Directors always have a passion project. Most times they get realized. Other times they don't get realized at all. (This was the case with Stanley Kubrick and Napoleon.) Either way the studios know of them whether they get made or not.

One such director was Samuel Fuller. Most famous for B-movies like Shock Corridor and The Naked Kiss, he wanted to make The Big Red One since the 1950s. (Plans to make it around that time were dropped after Fuller and Warner Bros. disagreed with cuts for another project of Fuller's.) He finally made it in 1980, but even then there were major cuts. Fast forward to 2004, twenty-four years after the original release (and seven years after Fuller's death), and a restoration was presented.

Long before Steven Spielberg made Saving Private Ryan, Fuller shows that there's no heroic bullshit in a good war film. He wants grit in his film, nothing else that's commonly found in the standard Hollywood war film. (What else from the man who made Pickup on South Street?) Although Fuller also shows brief moments of peace for the soldiers, which provides a nice balance.

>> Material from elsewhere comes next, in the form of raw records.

HSE06 predicts that tetragonal (P42/nmc) HfO2:Pb with Pb at a cation-site fraction of 3.12% and compensating V_O at an O-site fraction of 1.56% (stress-free, one quasi-random Hf31PbO63 cell) (remark: not checked against measurements; the tetragonal cell is distorted, and is tetragonal only on average) has a calculated band gap (counting any defect levels) of 5.05 eV.

r2SCAN+rVV10 gives vacancy-compensated Mg-doped HfO2 (monoclinic, P21/c) with 3.12% Mg on cation sites and 1.56% vacancies on O sites (clamped to the polar phase's (111) plane at -2% biaxial strain, in its own lowest orientation, one quasi-random Hf31MgO63 cell) (remark: not checked against measurements; the monoclinic phase is strongly distorted) a calculated band gap (counting any defect levels) of 4.47 eV.

DD-PBE0 on r2SCAN+rVV10 geometries predicts that a perovskite SrTiO3 supercell of 4 formula units with 1 Ti replaced by Y and another 1 by Nb (lowest arrangement found, stress-free, space group P1) (remark: not checked against measurements) has a calculated band gap of 4.54 eV.

HSE06 on r2SCAN+rVV10 geometries gives polar o-Hf0.5Zr0.5O2 co-doped on the cation sublattice with Lu (12.5%) and Nb (12.5%) (stress-free, one quasi-random Hf12Zr12Lu4Nb4O64 cell, uniform polarization reversal with oxygen crossing the cation planes, through Pbcm) a calculated band gap (at the transition state) of 4.54 eV.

Computed values

When a 2D sheet of Sb4STe5 [C2/m] (1-layer) is calculated with PBEsol+D3(BJ), the calculated Eg (direct) is 0.823 eV.

When the (110) surface of KHgTlTe [F-43m] (11.3 Å slab) is calculated with LAK (remark: doubtful: the cells may differ in a second way, such as a distortion that only some of them made, so their differences needn't come from the stated change), the calculated Eg (direct) is 1.633 eV.

When the (110) surface of SrAuBi [F-43m] (5.0 Å slab) is calculated with DFT-r2SCAN, the calculated Eg (direct) is 0.317 eV.

Measurements on CsSnCl3 (P21/c) find an optical gap of 3.33 eV (at room temperature, by UV-visible absorption spectroscopy, on a powder). When monoclinic cesium tin chloride [P21/c] is calculated with DFT-HSE06, the calculated Eg (direct) is 3.276 eV.

When the (11-20) surface of InAl3N4 [R3m] (4.8 Å slab) is calculated with DFT-HSE06, the calculated Eg (direct) is 2.043 eV.

When the (110) surface of SnSiGe2 [Imm2] (11.8-Å-thick slab passivated with hydrogen) is calculated with DFT-PBEsol, the calculated Eg (direct) is 1.073 eV.

When the (100) surface of KCO2H [Cmcm] (11.7 Å film) is calculated with HISS, the calculated Eg (direct) is 7.026 eV.

We ran DFT-HSE06 on the (10-11) surface of SrMg2F6 [P-31m] (13.6 Å slab) and found that its calculated Eg (direct) is 8.341 eV.

When the (11-20) surface of CdInSbSe [R3m] (11.2 Å slab) is calculated with DFT-HSE06, the calculated Eg (direct) is 1.465 eV.

We ran DFT-PBEsol on the (110) surface of Cd2SPo [I-42d] (8.9 Å slab) and found that its calculated Eg (direct) is 1.141 eV.

When the (001) surface of Sc2InN3 [P4/nmm] (13.6 Å slab) is calculated with GW (G₀W₀@r2SCAN), the calculated Eg (direct) is 1.579 eV.

We ran DFT-HSE06 on LaLu2AlO6 [Pmn21] and found that its calculated Eg (direct) is 5.216 eV.

When gallium tantalate (GaTaO4) [C2/m] is calculated with HSE03, the calculated Eg (direct) is 5.278 eV.

When the (001) surface of SrHN [Cmcm] (8.1 Å slab) is calculated with DFT (LDA), the calculated Eg (direct) is 1.395 eV.

We ran DFT-PBEsol on the (11-20) surface of CsBrF6 [R-3m] (8.6 Å film) and found that its calculated Eg (direct) is 3.359 eV.

We ran DFT-HSE06 on the (100) surface of K2HOCl [P21/m] (12.1 Å slab) and found that its calculated Eg (direct) is 4.877 eV.

When KLiZnTe2 [C2/m] is calculated with N12-SX, the calculated Eg (direct) is 2.381 eV.

When a 2D sheet of BiSb3S3Te3 [Pm] (1-layer) is calculated with r2SCAN+D3(BJ), the calculated Eg (direct) is 1.184 eV.

When the (100) surface of AgCd2AlS4 [I-42m] (14.3 Å slab) is calculated with DFT (LDA), the calculated Eg (direct) is 1.102 eV.

We ran DFT-HSE06 on the (001) surface of RuNbO4 [P-421m] (11.5 Å slab) (remark: doubtful) and found that its calculated Eg (direct) is 0.695 eV.

We ran WC on the (010) surface of SrAu2SiSe4 [I222] (19.3 Å slab) and found that its calculated Eg (direct) is 1.353 eV.

We ran HSE06+D3 on a 2D sheet of yttrium iodide (YI3) [R-3] (2-layer-thick film) and found that its calculated Eg (direct) is 4.117 eV.

When the (10-11) surface of Ge5Si [P-62m] (8.8-Å-thick slab passivated with hydrogen) is calculated with DFT (LDA), the calculated Eg (direct) is 1.369 eV.

When the (010) surface of CuCdAlS3 [Cm] (5.7 Å film) is calculated with HISS, the calculated Eg (direct) is 2.838 eV.

When the (0001) surface of Cs2CeCl6 [P-3m1] (18.0 Å film) is calculated with DFT-HSE06, the calculated Eg (direct) is 3.393 eV.

Experimentally, Ga0.75Al0.25As (alloy, F-43m) has a band gap of 1.81 eV (film, 300 K, direct, reflectivity). We ran PBE0@PBE on the (11-20) surface of Ga3AlAs4 [P3m1] (4.0 Å film) and found that its calculated Eg (direct) is 3.286 eV.

We ran HSEsol on the (010) surface of Ti2Se3 [P21/m] (5.3 Å film) and found that its calculated Eg (direct) is 0.867 eV.

When a 2D sheet of CaS2C2O6F6 [R-3] (1-layer) is calculated with rVV10 (remark: doubtful: two programs disagree under rVV10), the calculated Eg (direct) is 6.468 eV.

We ran DFT-HSE06 on the (11-20) surface of Na6AsBi [P-6m2] (7.9 Å slab) and found that its calculated Eg (direct) is 0.245 eV.

When a 2D sheet of SbSeCl [P3m1] (2-layer-thick film) is calculated with HSE06+D3(BJ), the calculated Eg (direct) is 1.361 eV.

We ran HSE06+D3 on a sheet of Te2As2S [R-3m] (2 layers) and found that its calculated Eg (direct) is 1.315 eV and its hole conductivity effective mass (directional harmonic mean) is 0.267 m₀.

We ran DFT-HSE06 on the (100) surface of FrLiHgSe2 [I-4m2] (6.6 Å slab) and found that its calculated Eg (direct) is 1.782 eV.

Task: estimate the r2SCAN result for LiCa₂C₃H [P4/mbm].
Answer: Pugh's ratio B/G 1.80, speed of sound (longitudinal) 7.62 km/s, shear-wave speed cs 4.31 km/s, mean sound velocity vm 4.79 km/s, ΘD 617 K and lower limit of lattice thermal conductivity 1.7 W/(m K)

Task: estimate the r²SCAN+rVV10 result for Ba3Pt4Bi4 [Immm] (remark: metallic, and in good metals electrons carry most of the heat).
Answer: Pugh's ratio B/G 4.22, speed of sound (longitudinal) 2.93 km/s, shear-wave speed cs 1.24 km/s, mean sound velocity vm 1.41 km/s, ΘD 137 K and lower limit of lattice thermal conductivity 0.32 W/(m K)

Task: estimate the r2SCAN result for LaAgZn [Imm2] (remark: metallic, and in good metals electrons carry most of the heat).
Answer: Pugh's ratio B/G 3.52, speed of sound (longitudinal) 3.35 km/s, shear-wave speed cs 1.52 km/s, mean sound velocity vm 1.71 km/s, ΘD 179 K and lower limit of lattice thermal conductivity 0.44 W/(m K)

Q: What does r2SCAN give for platinum pyrophosphate [P2₁/c]?
A: The Pugh's ratio B/G is 1.85, the speed of sound (longitudinal) is 5.54 km/s, the shear-wave speed cs is 3.10 km/s, the mean sound velocity vm is 3.45 km/s, the ΘD is 447 K and the lower limit of lattice thermal conductivity is 1.2 W/(m K).

Task: estimate the r2SCAN result for Rh4AuIn3 [P4/mmm] (remark: metallic, and in good metals electrons carry most of the heat).
Answer: Pugh's ratio B/G 2.90, speed of sound (longitudinal) 4.61 km/s, shear-wave speed cs 2.24 km/s, mean sound velocity vm 2.52 km/s, ΘD 296 K and lower limit of lattice thermal conductivity 0.79 W/(m K)

Task: estimate the r2SCAN result for FeInNNi₂ [P4/mmm] (remark: metallic, and in good metals electrons carry most of the heat).
Answer: Pugh's ratio B/G 2.29, speed of sound (longitudinal) 5.81 km/s, shear-wave speed cs 3.05 km/s, mean sound velocity vm 3.42 km/s, ΘD 450 K and lower limit of lattice thermal conductivity 1.3 W/(m K)

Task: estimate the r2SCAN result for CoGe₃Sr [I4mm] (remark: metallic, and in good metals electrons carry most of the heat).
Answer: Pugh's ratio B/G 1.94, speed of sound (longitudinal) 4.78 km/s, shear-wave speed cs 2.64 km/s, mean sound velocity vm 2.94 km/s, ΘD 330 K and lower limit of lattice thermal conductivity 0.79 W/(m K)

Q: What does r²SCAN+rVV10 give for As₄SiSr₄ [P-43n]?
A: The Pugh's ratio B/G is 1.58, the speed of sound (longitudinal) is 4.54 km/s, the shear-wave speed cs is 2.66 km/s, the mean sound velocity vm is 2.95 km/s, the ΘD is 287 K and the lower limit of lattice thermal conductivity is 0.59 W/(m K).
YP₂O₆F [C2] by LDA -> V/N 13.4 Å³/atom
RePtB [P6̄m2] by r²SCAN -> V/N 12.1 Å³/atom
beta-lead(II) oxide by r²SCAN -> V/N 20.5 Å³/atom [expt.: volume 19.30 Å³/atom (diffraction)]
CuNbS2 [P63mc] by r²SCAN -> V/N 16.4 Å³/atom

Who else to lead a Samuel Fuller-directed war film other than Lee Marvin? He's the kind of man who doesn't take shit from anyone, so naturally he's perfect here. There's also some very good supporting work from Mark Hamill as one of the soldiers in Marvin's infantry. Had most of his scenes not been cut from the original release (and had The Empire Strikes Back not been released that same year), I think he would've been a legit actor.

To sum things up, The Big Red One is fantastic. It's definitely one of the best war films ever made, and Fuller's personal touches to it adds to its greatness. Seriously, go watch this. (And make sure it's the restored version.)